■ EXERCISE AIM
From the entries below, transcribe exactly the lines between the line holding "We ran PBEsol on Al2O3: α-Al2O3" and the line holding "We ran r²SCAN on Ge: the", inclusive; skip all other lines.

■ ENTRIES SUPPLIED
intermetallic Ta₃Ni₂ (I4/mmm, No. 139); PET-OMat-S (machine-learned potential) (remark: without LO-TO splitting); highest optical phonon frequency at Γ: 224 cm^-1
In4BAs4Sb (R3m), at 3 GPa; GGA-PBEsol (remark: without LO-TO splitting); highest optical phonon frequency at Γ: 548 cm^-1
C54 titanium disilicide, under biaxial strain of -3.6% in the (001) plane, other dimensions fixed; r²SCAN (remark: without LO-TO splitting); highest optical phonon frequency at Γ: 467 cm^-1
CaCd₂ZnS₄ (calcium cadmium zinc sulfide) (R3m, No. 160), lattice parameters set to CaCd₂ZnSe₄ values; PET-MAD-S 1.6 (machine-learned potential) (remark: without LO-TO splitting); highest optical phonon frequency at Γ: 290 cm^-1
intermetallic Ta₂W₄Mo (R3̄m, No. 166); HSE12s (remark: without LO-TO splitting); highest optical phonon frequency at Γ: 251 cm^-1
intermetallic TaRh (Pmma, No. 51), lattice parameters set to MoRh values; r²SCAN (remark: without LO-TO splitting); highest optical phonon frequency at Γ: 250 cm^-1
intermetallic TaW₂ (Cmcm, No. 63); PET-OMAD-S (machine-learned potential) (remark: without LO-TO splitting); highest optical phonon frequency at Γ: 206 cm^-1
NbIrSi (niobium iridium silicide) (F4̄3m, No. 216); DFT-LDA (remark: without LO-TO splitting); highest optical phonon frequency at Γ: 291 cm^-1
rhombohedral CuO₂Sc; GGA-PBEsol (remark: without LO-TO splitting); highest optical phonon frequency at Γ: 693 cm^-1
TlInCd2F4Cl2 (I4mm), at 1 GPa; GGA-PBEsol (remark: without LO-TO splitting); highest optical phonon frequency at Γ: 416 cm^-1
intermetallic ScNbIn (I4mm, No. 107); GGA-PBEsol (remark: without LO-TO splitting); highest optical phonon frequency at Γ: 234 cm^-1
copper(II) oxide (P4₂/mmc, No. 131), biaxially strained by +3% in the (100) plane; GGA-PBEsol (remark: without LO-TO splitting); highest optical phonon frequency at Γ: 487 cm^-1; vs measured: unstrained CuO (monoclinic tenorite, C2/c): highest zone-centre phonon 633.5 cm⁻¹ (powder, in situ Raman)
BrNSrZn (R3̄m, No. 166); r²SCAN (remark: without LO-TO splitting); highest optical phonon frequency at Γ: 463 cm^-1
monoclinic lutetia (C2/m, No. 12); LC-ωPBE (remark: without LO-TO splitting); highest optical phonon frequency at Γ: 651 cm^-1; vs measured: Lu2O3 (Ia-3): highest zone-centre phonon 612 cm⁻¹ (Raman)
CGe₃ (R3̄m, No. 166), biaxially strained by +0.8% in the (0001) plane; MACE-MPA-0 (machine-learned potential) (remark: without LO-TO splitting); highest optical phonon frequency at Γ: 502 cm^-1
intermetallic W₃Mo₅ (P4/mmm, No. 123), lattice parameters set to W₃Cr₅ values; HSE (remark: without LO-TO splitting); highest optical phonon frequency at Γ: 339 cm^-1
NbS₂Se₂W (P6̄m2, No. 187); optB88-vdW (remark: without LO-TO splitting); highest optical phonon frequency at Γ: 401 cm^-1
intermetallic VPd (Pmma, No. 51), +1.5% [100] uniaxial strain, lateral dimensions fixed; HSE12 (remark: without LO-TO splitting); highest optical phonon frequency at Γ: 215 cm^-1
CaMgAsO4F (C2/c), at 4 GPa; r²SCAN (remark: without LO-TO splitting); highest optical phonon frequency at Γ: 883 cm^-1
Hf₂NbGe (hafnium niobium germanide) (P4/mmm, No. 123); HSE (remark: without LO-TO splitting); highest optical phonon frequency at Γ: 201 cm^-1
wolframite-type scandium tantalate (P2/c, No. 13), +2% [100] uniaxial strain; r²SCAN+D3(BJ) (remark: without LO-TO splitting); highest optical phonon frequency at Γ: 830 cm^-1
infinite-layer CuO₂Sr, +0.75% [100] uniaxial strain; GGA-PBEsol (remark: without LO-TO splitting); highest optical phonon frequency at Γ: 527 cm^-1; vs measured: unstrained CuO2Sr (Cmcm): highest zone-centre phonon 580 cm⁻¹ (single crystal, polarized far-infrared reflectivity fit)
intermetallic CaAg (Cmcm, No. 63); r²SCAN (remark: without LO-TO splitting); highest optical phonon frequency at Γ: 176 cm^-1
Ti4ZnInN2 (P-6m2); r²SCAN (remark: without LO-TO splitting); highest optical phonon frequency at Γ: 592 cm^-1
NaBa4AuC2O10 (I-42m), at 12 GPa; GGA-PBEsol (remark: without LO-TO splitting); highest optical phonon frequency at Γ: 1494 cm^-1
CsYTe2 (R3m); PET-OMat-S (machine-learned potential) (remark: without LO-TO splitting); highest optical phonon frequency at Γ: 170 cm^-1
2-MnP4 (P-1), +2% biaxial strain in the (010) plane, other dimensions held; HSE (remark: without LO-TO splitting); highest optical phonon frequency at Γ: 519 cm^-1
zinc-blende InSb (F-43m), +2% uniaxial strain along [110], other dimensions held; PET-OMAD-S+D3(BJ) (machine-learned potential) (remark: without LO-TO splitting); highest optical phonon frequency at Γ: 180 cm^-1; vs measured: unstrained InSb (zincblende, F-43m): highest zone-centre phonon 179.6 cm⁻¹ (300 K, polarized micro-Raman)
MgScIrGe (magnesium scandium iridium germanide) (F4̄3m, No. 216); GGA-PBEsol (remark: without LO-TO splitting); highest optical phonon frequency at Γ: 326 cm^-1
A15 IrTi₃; GGA-PBEsol (remark: without LO-TO splitting); highest optical phonon frequency at Γ: 325 cm^-1
AsClS (P2₁/m, No. 11); PBEsol+D3 (remark: without LO-TO splitting); highest optical phonon frequency at Γ: 336 cm^-1
magnesium telluride (R3m, No. 160), biaxially strained by -0.5% in the (0001) plane; GGA-PBEsol (remark: without LO-TO splitting); highest optical phonon frequency at Γ: 272 cm^-1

{"compound": "B20-type GeMn", "system": "-3% strain applied along the [001] axis", "method": "DFT-PBEsol", "total magnetic moment per atom [μB/atom]": 0.9, "experiment": "unstrained GeMn (cubic B20 (FeSi type), P213): saturation moment per atom = 1 μB (ceramic, high-field magnetisation)"}
{"compound": "Li7O6Ta", "space_group": "R3", "system": "[11-20]–[1-100] shear strain: +4.5%", "method": "DFT-r2SCAN", "remark": "doubtful", "electron effective mass [m₀]": 2.92}
{"compound": "Mg2HgSe2Te", "space_group": "Cm", "method": "CAM-B3LYP", "calculated direct gap E_g,dir [eV]": 4.545}
{"compound": "GaPdSc", "space_group": "Pnma", "method": "PBEsol+DMFT", "highest long-lived on-site d-electron moment in the paramagnetic (PM) phase [μB]": 0.000, "maximum short-time (τ = 0) d-shell moment [μB]": 0.776, "quasiparticle mass enhancement": 1.006}
{"compound": "Ge2Ir", "space_group": "Fm-3m", "method": "sX-LDA", "calculated bandgap energy [eV]": 0.0}
{"compound": "BiCo2MgO6", "space_group": "R3", "system": "pressure: 16 GPa", "method": "DFT-PBEsol", "mean density of states in a window of roughly ±0.2 eV centred on E_F [states/eV per atom]": 0.367}
{"compound": "C4Cu2KRb", "space_group": "P-4m2", "method": "DFT-PBEsol", "remark": "doubtful", "direction-averaged hole mass m_h (harmonic mean) [m₀]": 1.107}
{"compound": "LaAg2O4", "space_group": "I41/a", "system": "-1.5% biaxial strain in the (001) plane", "method": "DFT-r2SCAN", "out-of-plane strain normal to (001) [%]": 1.177}
{"compound": "Ba2O3Zn", "space_group": "P-3m1", "method": "WC", "electron effective mass [m₀]": 0.35}
{"compound": "As3Ga8Sb5", "space_group": "R3m", "method": "MACE-MPA-0 (machine-learned potential)", "average volume per atom [A^3/atom]": 28}
{"compound": "FLuS", "space_group": "R-3m", "method": "DFT-PBEsol", "remark": "without LO-TO splitting", "highest phonon wavenumber at q = 0 (without LO–TO splitting) [cm^-1]": 460}
{"compound": "Pb2CdZnSe4", "space_group": "Pm", "system": "at 1 GPa", "method": "DFT-PBEsol", "average volume per atom [A^3/atom]": 29}
{"compound": "Hf2Te6Ti", "space_group": "C2/m", "method": "MS-PBEl", "remark": "doubtful: it includes the strain energy of another functional's geometry", "heat of formation [eV atom⁻¹]": -0.8}
{"compound": "Al3Cu5Ir4", "space_group": "P3m1", "method": "SOGGA", "remark": "doubtful: it includes the strain energy of another functional's geometry", "heat of formation [eV atom⁻¹]": -0.2}
{"compound": "CuPtRhTi", "space_group": "Pmmm", "system": "pressure: 6 GPa", "method": "DFT-PBEsol", "calculated bandgap energy [eV]": 0.0}
{"compound": "Ni5Pd3", "space_group": "P4/mmm", "method": "DFT-PBEsol", "average volume per atom [A^3/atom]": 12}
{"compound": "Ga2SeTe2", "space_group": "Imm2", "system": "+0.75% strain applied along the [100] axis", "method": "WC", "calculated direct gap E_g,dir [eV]": 0.976, "experiment": "unstrained Ga2SeTe2 (defect zincblende, vacancies without long-range order, F-43m): band gap = 1.27 eV (optical transmission and reflectance)"}
{"compound": "InSiTe3", "system": "ultrathin sheet, both in-plane lattice constants changed by -3%", "method": "DFT-r2SCAN", "remark": "doubtful", "direction-averaged hole mass m_h (harmonic mean) [m₀]": 0.293}
{"compound": "Hg2STe2Zn", "space_group": "P3m1", "method": "DFT-PBEsol", "heat of formation [eV atom⁻¹]": -0.2}
{"compound": "B2BaO6Sc", "space_group": "R-3", "system": "+1% strain applied along the [1-100] axis", "method": "DFT-r2SCAN", "mean density of states in a window of roughly ±0.2 eV centred on E_F [states/eV per atom]": 0.495, "elastic strain energy [meV atom⁻¹]": 0.539, "uniaxial tensile stress (negative in compression) [GPa]": 1.351}
{"compound": "As2HgSn", "space_group": "Pmm2", "method": "DFT-r2SCAN", "remark": "doubtful", "mean density of states in a window of roughly ±0.4 eV centred on E_F [states/eV per atom]": 0.101}
{"compound": "Hf2Ti2Al3", "space_group": "P6/mmm", "method": "DFT-PBEsol", "average volume per atom [A^3/atom]": 17}
{"compound": "HfSc2Zn3", "space_group": "P4/mmm", "method": "DFT-PBEsol", "average volume per atom [A^3/atom]": 18}
{"compound": "Ag5Al6", "space_group": "Immm", "system": "pressure: 4.5 GPa", "method": "PET-OMat-S (machine-learned potential)", "remark": "doubtful: it relaxed to a cell whose proportions differ from the given one's by over 8%", "average volume per atom [A^3/atom]": 17}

With ωB97M-V/SMD//B3LYP-D4, we obtain for the third intermediate in the aqueous cleavage of the Si-N bond of Si(NHSiH3)3-NH2 (a cluster model of silicon nitride) by water (helped by H2SO4) (3 further explicit waters, etchant at 1 mol/L, its parts already together, associative path; at this point: adduct) a Wiberg bond order between the central Si and the leaving N of 0.42, a net atomic charge of the silicon centre from intrinsic atomic orbitals of 1.73 e, an IAO-derived partial atomic charge on the N being displaced of -0.76 e and a Wiberg bond order (WBO) of the new silicon–oxygen bond of 0.74.
With ωB97M-V/SMD//B3LYP-D4, we obtain for the intermediate in the aqueous cleavage of the Si-N bond of Si(OH)3-NH2 (a cluster model of silicon nitride) by H3PO4 (4 further explicit waters, etchant at 1 mol/L, associative path; at this point: adduct) a Wiberg bond order between the central Si and the leaving N of 0.43, a net atomic charge of the silicon centre from intrinsic atomic orbitals of 1.86 e and an IAO-derived partial atomic charge on the N being displaced of -0.77 e.
With ωB97M-V/SMD//B3LYP-D4, we obtain for the first transition state in the aqueous cleavage of the Si-N bond of Si(NH2)2F-NHSiH3 (a cluster model of silicon nitride) by water (helped by H2PO4⁻) (3 further explicit waters, etchant at 1 mol/L, associative path; at this point: Si-O forms) a Wiberg bond order between the central Si and the leaving N of 0.79, a net atomic charge of the silicon centre from intrinsic atomic orbitals of 1.86 e, an IAO-derived partial atomic charge on the N being displaced of -1.20 e and a Si-O WBO (bond being formed) of 0.10.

{"compound": "Al2In2BiAsSb2", "space_group": "Fmm2", "method": "HISS", "calculated bandgap energy [eV]": 1.13}
{"compound": "Ta₅Mo₃", "space_group": "No. 229", "method": "MACE-MPA-0 (machine-learned potential)", "formation energy per atom [eV per atom]": -0.12}
{"compound": "Ti2GaAl3", "space_group": "R-3m", "method": "PBEsol+DMFT", "calculated bandgap energy [eV]": 0.00}
{"compound": "B3N2P", "space_group": "C222", "method": "PBEsol", "CBM effective mass [m0]": 0.35}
Within PBE0, Lu8NbO48Ra16Ta7 in Fm-3m, no. 225 is found to have a calculated band gap of 5.71 eV.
Simulation summary

At the WC level, rock-salt gallium(III) antimonide shows a volume of 23.2 Å^3/atom.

Computed values

We ran PBEsol on Si: the Si(001) surface with 1 Cl and 2 H added, structure c50530 and found that its energy difference ΔE with respect to the starting configuration is -5.93 eV.
We ran r²SCAN on GaN: GaN with 1 In, 2 N and 1 Si added, and 2 Ga removed, in charge state +1, structure 42f30b and found that its energy difference ΔE with respect to the starting configuration is -0.63 eV.
We ran PBEsol on Al2O3: α-Al2O3 with 1 Mg and 2 H added, and 1 Al removed, in charge state +1, structure f0f19e and found that its energy difference ΔE with respect to the starting configuration is -0.54 eV.
We ran PBEsol on HfO2: monoclinic HfO2 with 2 N added and 1 O removed, in charge state −2, structure 48af98 and found that its energy difference ΔE with respect to the starting configuration is 0.57 eV.
We ran r²SCAN on Ge: the Ge(001) surface with 1 O, 2 P and 2 H added, structure ecec07 and found that its energy difference ΔE with respect to the starting configuration is -3.70 eV.
When AlN: AlN with 3 N, 1 Sc and 1 Si added, and 2 Al removed, in charge state +1, structure e98c0c is calculated with PBEsol, the energy difference ΔE with respect to the starting configuration is 2.04 eV.
When the (001) face of TiN after addition of 1 chlorine, 1 oxygen and 1 titanium atoms (geometry 498209) is calculated with PBEsol, the energy difference ΔE with respect to the starting configuration is 1.03 eV.
We ran PBEsol on MoS2: monolayer MoS2 with 2 O and 1 H added, and 1 Mo removed, structure 45b812 and found that its energy difference ΔE with respect to the starting configuration is -3.53 eV.
When SiO2: α-quartz with 1 O and 3 H added, and 1 Si removed, structure 8a97ce is calculated with PBEsol, the energy difference ΔE with respect to the starting configuration is -11.55 eV.
We ran PBEsol on InAs: the InAs(110) surface with 1 O and 1 Si added, structure 31df2a and found that its energy difference ΔE with respect to the starting configuration is 0.58 eV.
When ZrO2: monoclinic ZrO2 with 1 N and 3 H added, and 2 O removed, in charge state +2, structure 83e433 is calculated with r²SCAN, the energy difference ΔE with respect to the starting configuration is -0.65 eV.
When MgO: MgO with 2 B and 1 H added, and 3 Mg removed, in charge state −2, structure 88d108 is calculated with PBEsol, the energy difference ΔE with respect to the starting configuration is 0.10 eV.
When BN: monolayer hexagonal BN with 2 C and 1 Si added, and 1 B and 1 N removed, structure 28e945 is calculated with PBEsol, the energy difference ΔE with respect to the starting configuration is -0.94 eV.
When In2O3: In2O3 with 1 N, 2 O and 1 H added, structure cf1811 is calculated with PBEsol, the energy difference ΔE with respect to the starting configuration is -0.07 eV.
When InP: InP with 1 Mg, 1 P and 1 Zn added, and 2 In removed, in charge state −1, structure 1536a3 is calculated with PBEsol, the energy difference ΔE with respect to the starting configuration is -0.27 eV.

■ EXPECTED OUTPUT
We ran PBEsol on Al2O3: α-Al2O3 with 1 Mg and 2 H added, and 1 Al removed, in charge state +1, structure f0f19e and found that its energy difference ΔE with respect to the starting configuration is -0.54 eV.
We ran PBEsol on HfO2: monoclinic HfO2 with 2 N added and 1 O removed, in charge state −2, structure 48af98 and found that its energy difference ΔE with respect to the starting configuration is 0.57 eV.
We ran r²SCAN on Ge: the Ge(001) surface with 1 O, 2 P and 2 H added, structure ecec07 and found that its energy difference ΔE with respect to the starting configuration is -3.70 eV.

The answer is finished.